The music fits into the theme, with pleasant little accordion-and-glockenspiel tunes. Unfortunately, all the puzzles have the same tinkly music-box song behind them- you will end up muting the game fairly often, as a tough puzzle can take long enough that the repetition begins to wear. Additionally, the stock animations that play whenever you submit a puzzle solution get old pretty fast (it reminded me of the battle-ending animation on many of the Final Fantasy series- cute at first but soon you wish you could skip it.)
The cut scenes are absolutely first-rate, especially for a DS title. The syncing and movement is smooth, the voice acting generally strong, and the art is lovely- you could be watching a cartoon on television. I watched the opening cutscene of this game on an in-store demo and went from “I think I may buy that” to “WANT.” My only slight quibble is with the actor playing Luke… his British accent seems a tad wobbly at times, but it’s a minor thing. Aside from that, I only wish there were more of the cutscenes to enjoy.
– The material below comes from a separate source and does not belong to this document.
{"material": "amorphous In₀.₇Sc₀.₃O₁.₂₉N₀.₁₄ on Si", "family": "amorphous insulators on silicon, germanium and other cubic channels", "design": {"channel": "Si", "host": "In", "guest": "Sc", "share": 0.3, "nitrogen": 0.1}, "what": "one periodic stack of amorphous In₀.₇Sc₀.₃O₁.₂₉N₀.₁₄ and Si(001), with two interfaces", "formula": "In37Sc16N9O82Si88", "method": "A stack is periodic, with two abrupt interfaces on Si(001), and has no native oxide, interlayer, hydrogen or fixed charge. The insulator has just enough extra anions to take the electrons of the faces' cut bonds. The insulator was melted and quenched between the faces by the learned potential PET-MAD, with every mass set to 25 u, under restraints that keep the channel whole, its back bonds free of anions, the anions apart and the film unpolarised. Then r²SCAN relaxed it for up to about eight steps at one k-point, with the channel's inner planes held, and lined up the two sides by the potentials at their atoms. The insulator's edges are medians over 6 cells of the glass alone, which PET-MAD quenched and r²SCAN relaxed. They are from PBE0 with 1/ε∞ of exact exchange, in one snapshot of PET-MAD's zero-point and 300 K vibrations. The channel's edges are HSE06's at r²SCAN's lattice, with the valence edge raised as spin–orbit coupling raises r²SCAN's. The code is our DFT code, but for the channel's lattice and spin–orbit shift and the glass's ε∞, which are VASP's.", "check_against_measurements": {"summary": "This method failed its check, against internal photoemission from one group on 12 channels and photoemission from seven groups on silicon. Between channels, a change in the insulator's conduction edge over the channel's valence edge was 0.68 eV off (root mean square), where 0.5 was allowed and predicting no change gives 0.70. A change of insulator was 0.69 eV off for electrons, against 0.64, and 0.87 for holes, against 0.92. Without silica, both were about twice as far off as predicting no change. Against internal photoemission, the conduction edges of insulators other than silica lay 0.5 eV too low on silicon, on average, and 0.5 eV too high on germanium. Barriers for holes were 0.7 eV too high on average, and Al₂O₃'s and HfO₂'s on silicon 0.9 to 2.3 eV too high. Nine of the alloy channels weren't compared, SiGe among them. The channel's gap, which the barrier for electrons subtracts, is unchecked, as are the density, the permittivity and the bonds.", "properties": {}}, "caveats": ["The potential feels no long-range field, and it sets where the ions near the interface end up, and so the interface's dipole. Melting eight pairs again in r²SCAN moved their mean barriers by up to 0.7 eV, and the standard errors leave that out.", "A stack has a gap if r²SCAN gives it over 0.3 eV at its one k-point. The others are averaged in, and the mean is unsound if they are the majority.", "By our own rule, a cell is partly crystallised if its cations' strongest Bragg peak is over half a perfect crystal's. Glassy ones have 0.15 to 0.4 of it, and some lie between.", "The hybrid's gaps of these glasses can miss those of real films by about 2 eV either way. Silica's is 9.9 eV against a measured 8.9 (Afanas'ev and Stesmans, 2000)."], "this_stack": {"electron_barrier_ev": null, "hole_barrier_ev": null, "r2scan_gap_at_one_k_point_ev": 0.08}, "mean_of_all_stacks": {"electron_barrier_ev": null, "hole_barrier_ev": null, "percent_with_a_gap": 20.0}, "partly_crystallised": false, "strongest_bragg_peak_of_the_cations": 0.282, "mean_atom_of_the_channel_faces": {"bonds_to_insulator_anions": 2.25, "bonds_to_insulator_cations": 0.0, "bonds_along_the_face": 0.0, "share_with_under_four_bonds": 0.0}, "largest_force_left_ev_angstrom": 0.087, "quench_ps": 13.8, "structure_from_learned_potential": {"lattice_angstrom": [[10.88, 0.0, 0.0], [0.0, 10.88, 0.0], [0.0, 0.0, 32.233]], "sites_fractional": [["Si", 0.024, 0.0226, 0.4188], ["Si", 0.2321, 0.2299, 0.4218], ["Si", 0.0247, 0.4925, 0.4218], ["Si", 0.2424, 0.6874, 0.434], ["Si", 0.5336, 0.023, 0.4305], ["Si", 0.7358, 0.2352, 0.422], ["Si", 0.5329, 0.5394, 0.4213], ["Si", 0.7572, 0.6993, 0.4398], ["Si", 0.131, 0.365, 0.3767], ["Si", 0.3822, 0.1185, 0.3839], ["Si", 0.1343, 0.8851, 0.3792], ["Si", 0.3738, 0.6154, 0.3812], ["Si", 0.6288, 0.3803, 0.3821], ["Si", 0.8709, 0.1223, 0.3802], ["Si", 0.6071, 0.8903, 0.3784], ["Si", 0.8779, 0.6152, 0.3845], ["Si", 0.9961, 0.2464, 0.3372], ["Si", 0.2592, 0.0042, 0.3369], ["Si", 0.0005, 0.7489, 0.3408], ["Si", 0.2508, 0.4974, 0.3368], ["Si", 0.4997, 0.2531, 0.3402], ["Si", 0.7488, 0.9969, 0.3379], ["Si", 0.4929, 0.75, 0.3389], ["Si", 0.7527, 0.501, 0.3385], ["Si", 0.125, 0.125, 0.2953], ["Si", 0.375, 0.375, 0.2953], ["Si", 0.125, 0.625, 0.2953], ["Si", 0.375, 0.875, 0.2953], ["Si", 0.625, 0.125, 0.2953], ["Si", 0.875, 0.375, 0.2953], ["Si", 0.625, 0.625, 0.2953], ["Si", 0.875, 0.875, 0.2953], ["Si", 0.0, 0.0, 0.2531], ["Si", 0.25, 0.25, 0.2531], ["Si", 0.0, 0.5, 0.2531], ["Si", 0.25, 0.75, 0.2531], ["Si", 0.5, 0.0, 0.2531], ["Si", 0.75, 0.25, 0.2531], ["Si", 0.5, 0.5, 0.2531], ["Si", 0.75, 0.75, 0.2531], ["Si", 0.125, 0.375, 0.211], ["Si", 0.375, 0.125, 0.211], ["Si", 0.125, 0.875, 0.211], ["Si", 0.375, 0.625, 0.211], ["Si", 0.625, 0.375, 0.211], ["Si", 0.875, 0.125, 0.211], ["Si", 0.625, 0.875, 0.211], ["Si", 0.875, 0.625, 0.211], ["Si", 0.0, 0.25, 0.1688], ["Si", 0.25, 0.0, 0.1688], ["Si", 0.0, 0.75, 0.1688], ["Si", 0.25, 0.5, 0.1688], ["Si", 0.5, 0.25, 0.1688], ["Si", 0.75, 0.0, 0.1688], ["Si", 0.5, 0.75, 0.1688], ["Si", 0.75, 0.5, 0.1688], ["Si", 0.125, 0.125, 0.1266], ["Si", 0.375, 0.375, 0.1266], ["Si", 0.125, 0.625, 0.1266], ["Si", 0.375, 0.875, 0.1266], ["Si", 0.625, 0.125, 0.1266], ["Si", 0.875, 0.375, 0.1266], ["Si", 0.625, 0.625, 0.1266], ["Si", 0.875, 0.875, 0.1266], ["Si", 0.0037, 0.9973, 0.0826], ["Si", 0.2494, 0.2459, 0.0816], ["Si", 0.998, 0.5023, 0.0857], ["Si", 0.2529, 0.7523, 0.0827], ["Si", 0.4947, 0.0013, 0.0834], ["Si", 0.7495, 0.2518, 0.0864], ["Si", 0.5006, 0.5012, 0.0833], ["Si", 0.7498, 0.7512, 0.0838], ["Si", 0.1127, 0.3719, 0.0434], ["Si", 0.3725, 0.1192, 0.0355], ["Si", 0.1412, 0.8857, 0.0386], ["Si", 0.3855, 0.6317, 0.0397], ["Si", 0.6327, 0.3777, 0.0431], ["Si", 0.8695, 0.127, 0.0442], ["Si", 0.6131, 0.8675, 0.044], ["Si", 0.8869, 0.6346, 0.042], ["Si", 0.9596, 0.2734, 0.9987], ["Si", 0.2996, 0.9797, 0.9783], ["Si", 0.0435, 0.7344, 0.9972], ["Si", 0.2302, 0.5125, 0.0054], ["Si", 0.5327, 0.2312, 0.0005], ["Si", 0.7292, 0.0082, 0.006], ["Si", 0.4584, 0.7337, 0.9745], ["Si", 0.7767, 0.4918, 0.0019], ["O", 0.4802, 0.9524, 0.8671], ["In", 0.0549, 0.4993, 0.6797], ["In", 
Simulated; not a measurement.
{"subject": "Segregation of As in place of Si, at charge +1, to the Σ7 (321)[-111] symmetric tilt boundary of Si (diamond)", "series": ["Guests in place of Si at the Σ7 (321)[-111] symmetric tilt boundary of Si (diamond), in which the guest or its charge changes", "As in place of Si, at charge +1, at the grain boundaries of Si (diamond), in which the boundary changes"], "method": "Plane-wave PAW r²SCAN, at a cutoff of 390 eV, with no spin–orbit coupling, zero-point energy or entropy. The periodic cell has 252 sites and one guest for every 1.66 nm² of the boundary, 12.2 Å from its images. Its size is fixed, and its second boundary is 15.3 Å away. The learned potential PET-MAD proposed forms at the boundary from 100 starts, and another from 220 more. r²SCAN relaxed 22 of those forms, mostly the likeliest to be lowest, and then 9 distortions of its lowest. The perfect crystal, in a cell of 216 sites, was searched likewise. Throughout, the perfect crystal included, the guest replaces one Si atom. It may prefer another sort of site, which isn't compared here. A guest beside a vacancy wasn't tried, and a large one may lie lower there. Relaxations ran to 0.015 eV/Å, looser than the program's default, on 3 k-points with a Gaussian smearing of 0.01 eV. Each energy is a single point, with a search for lower electronic states, extrapolated to no smearing. The other cells' meshes are about as dense. The other methods are such single points on r²SCAN's lowest structures, scaled to their own volume of Si: HSE06 (300 eV, lengths × 0.999), DD-PBE0 (300 eV, lengths × 1.0024) and PBEsol (300 eV, lengths × 0.9978). DD-PBE0 is the dielectric-dependent hybrid, with 8.5% of exact exchange, from r²SCAN's ε∞ of the crystal. The hybrids' search is the program's lighter one, without its test of stability. The cell's charge is fixed, on a uniform background. No energy or level is corrected for its images, whose effect only partly cancels between sites, and the boundary has no space charge of its own. Levels are one-electron energies, averaged over the k-points and counted from the perfect crystal's valence edge in the same method. Up to four near the gap are listed, if they lie in it or have a fifth of their weight near the guest. Neighbours are an element's atoms up to 1.25 times as far as its nearest. A Bader charge is left out where the program warned that the basins are ill-defined. A segregation energy is a form's energy less that of the guest's lowest form in the perfect crystal, so a negative one means that the boundary binds it. For that, the perfect crystal's form was copied to places in the middle of a grain of the same cell and relaxed there, and their mean is the zero. The other methods take one copy, and are corrected by how far that lies from the mean in r²SCAN. Whether the guest would dissolve or precipitate isn't tested.", "known_errors": "In our tests on 11 cases in semiconductors, twice the area moved the lowest segregation energy by 0.02 eV on average (5% of the mean size, and at most 0.15 eV). Harder searches on other potentials found a form over 0.05 eV lower, in the bulk or at the boundary, in none of 20 random cases.", "lab_check": "Too few measurements could be compared to pass or fail our segregation energies in semiconductors. The mean error of r²SCAN was 0.62 eV for 3 enthalpies in polycrystalline Si (52% of their size, with all of ours too weakly bound). The median of three of our higher-energy boundaries stood for a polycrystal.", "clean_boundary": {"method": "r²SCAN", "crystal": "diamond", "sigma": 7, "disorientation_deg": 38.21, "energy_J_m2": 0.729, "excess_volume_A": 0.06, "work_of_separation_J_m2": 2.62, "roomiest_hole_radius_A": 2.76, "roomiest_hole_radius_in_the_bulk_A": 2.36, "repeat_in_coincidence_cells": 1, "found_by": "A search of 673 trials on interatomic potentials, ranked by the learned PET-MAD, varied the grains' slide, the boundary's number of atoms and its repeat, at the crystal's composition. r²SCAN relaxed the lowest candidates, and this is the lowest of those that ended soundly, or the simplest that ties with it."}, "gap_of_the_perfect_crystal_eV": {"r²SCAN": 0.77, "HSE06": 1.13, "DD-PBE0": 0.99, "PBEsol": 0.47}, "in_the_perfect_crystal": [{"form": "in place of Si", "r²SCAN": {"site_without_the_guest": {"neighbours": "4 Si at a mean 2.36 Å", "Voronoi_volume_A3": 20.2}, "guest_to_neighbours_A": {"Si": [2.42, 2.42, 2.42, 2.42]}, "guest_Voronoi_volume_A3": 21.5, "largest_move_of_the_host_A": 0.07, "guest_Bader_charge_e": -1.21, "levels": []}}], "in_a_grains_middle": [{"form": "in place of Si", "r²SCAN": {"site_without_the_guest": {"neighbours": "4 Si at a mean 2.35 Å", "Voronoi_volume_A3": 20.2}, "guest_to_neighbours_A": {"Si": [2.41, 2.42, 2.42, 2.43]}, "guest_Voronoi_volume_A3": 21.5, "largest_move_of_the_host_A": 0.07, "guest_Bader_charge_e": -1.21, "levels": [], "copies_from_their_mean_eV": [-0.02, -0.01, 0.0, 0.0, 0.01, 0.02]}, "HSE06": {"levels": []}}], "at_the_boundary": [{"form": "in place of Si, 1.1 Å from the plane", "such_places_per_nm2": 1.8, "r²SCAN": {"site_without_the_guest": {"neighbours": "4 Si at a mean 2.33 Å", "Voronoi_volume_A3": 19.6}, "guest_to_neighbours_A": {"Si": [2.35, 2.37, 2.38, 2.46]}, "guest_Voronoi_volume_A3": 20.7, "largest_move_of_the_host_A": 0.08, "levels": [{"eV": 0.9, "filling": 0.0, "share_on_the_guest": 0.05, "share_within_3.2_A": 0.2}], "segregation_energy_eV": -0.31}, "HSE06": {"levels": []}}, {"form": "in place of Si, 1.1 Å from the plane", "such_places_per_nm2": 1.8, "r²SCAN": {"site_without_the_guest": {"neighbours": "4 Si at a mean 2.31 Å", "Voronoi_volume_A3": 19.7}, "guest_to_neighbours_A": {"Si": [2.36, 2.36, 2.38, 2.39]}, "guest_Voronoi_volume_A3": 20.8, "largest_move_of_the_host_A": 0.08, "levels": [], "segregation_energy_eV": -0.3}}, {"form": "in place of Si, 1.0 Å from the plane", "such_places_per_nm2": 1.8, "r²SCAN": {"site_without_the_guest": {"neighbours": "4 Si at a mean 2.31 Å", "Voronoi_volume_A3": 20.0}, "guest_to_neighbours_A": {"Si": [2.36, 2.37, 2.38, 2.4]}, "guest_Voronoi_volume_A3": 21.3, "largest_move_of_the_host_A": 0.08, "levels": [], "segregation_energy_eV": -0.16}}, {"form": "in place of Si, 0.9 Å from the plane", "such_places_per_nm2": 1.8, "r²SCAN": {"site_without_the_guest": {"neighbours": "4 Si at a mean 2.36 Å", "Voronoi_volume_A3": 20.5}, "guest_to_neighbours_A": {"Si": [2.37, 2.38, 2.46, 2.48]}, "guest_Voronoi_volume_A3": 21.8, "largest_move_of_the_host_A": 0.08, "levels": [{"eV":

Gamplay (Controls and Difficulty)
This game is almost entirely stylus driven- you can use one of the buttons as your “confirm” option in dialogue boxes, but aside from that all the action takes place on the touch screen. Tap on people to talk to them, tap on things to look at them. Unlike most P&C adventures, you don’t have an item inventory so you don’t have to wander through the world filling your pockets with random junk–when you tap on a non-person area of the screen, you have a chance of either finding a hint coin or finding a hidden puzzle. There are some objects that you collect as part of a few sidequest/minigames that unlock bonus content, but you will receive them automatically after solving certain puzzles, and they will automatically be put in their appropriate place.
The puzzles vary. Some of them actually have to be manipulated on screen by tapping or sliding with the stylus; there are several puzzles where you have to slide tiles around in a frame to complete an image, put a ball in a hole, or similar. Other puzzles are given in words and you tap a button when you’re ready to submit an answer. Thankfully, on these you can usually use your stylus to make notes on the touch screen–giving you, in effect, some scratch paper to work on your answer. I found this especially helpful for the puzzles where you have to do tasks like find the shortest route through a maze or calculate how many triangles could be found in a shape.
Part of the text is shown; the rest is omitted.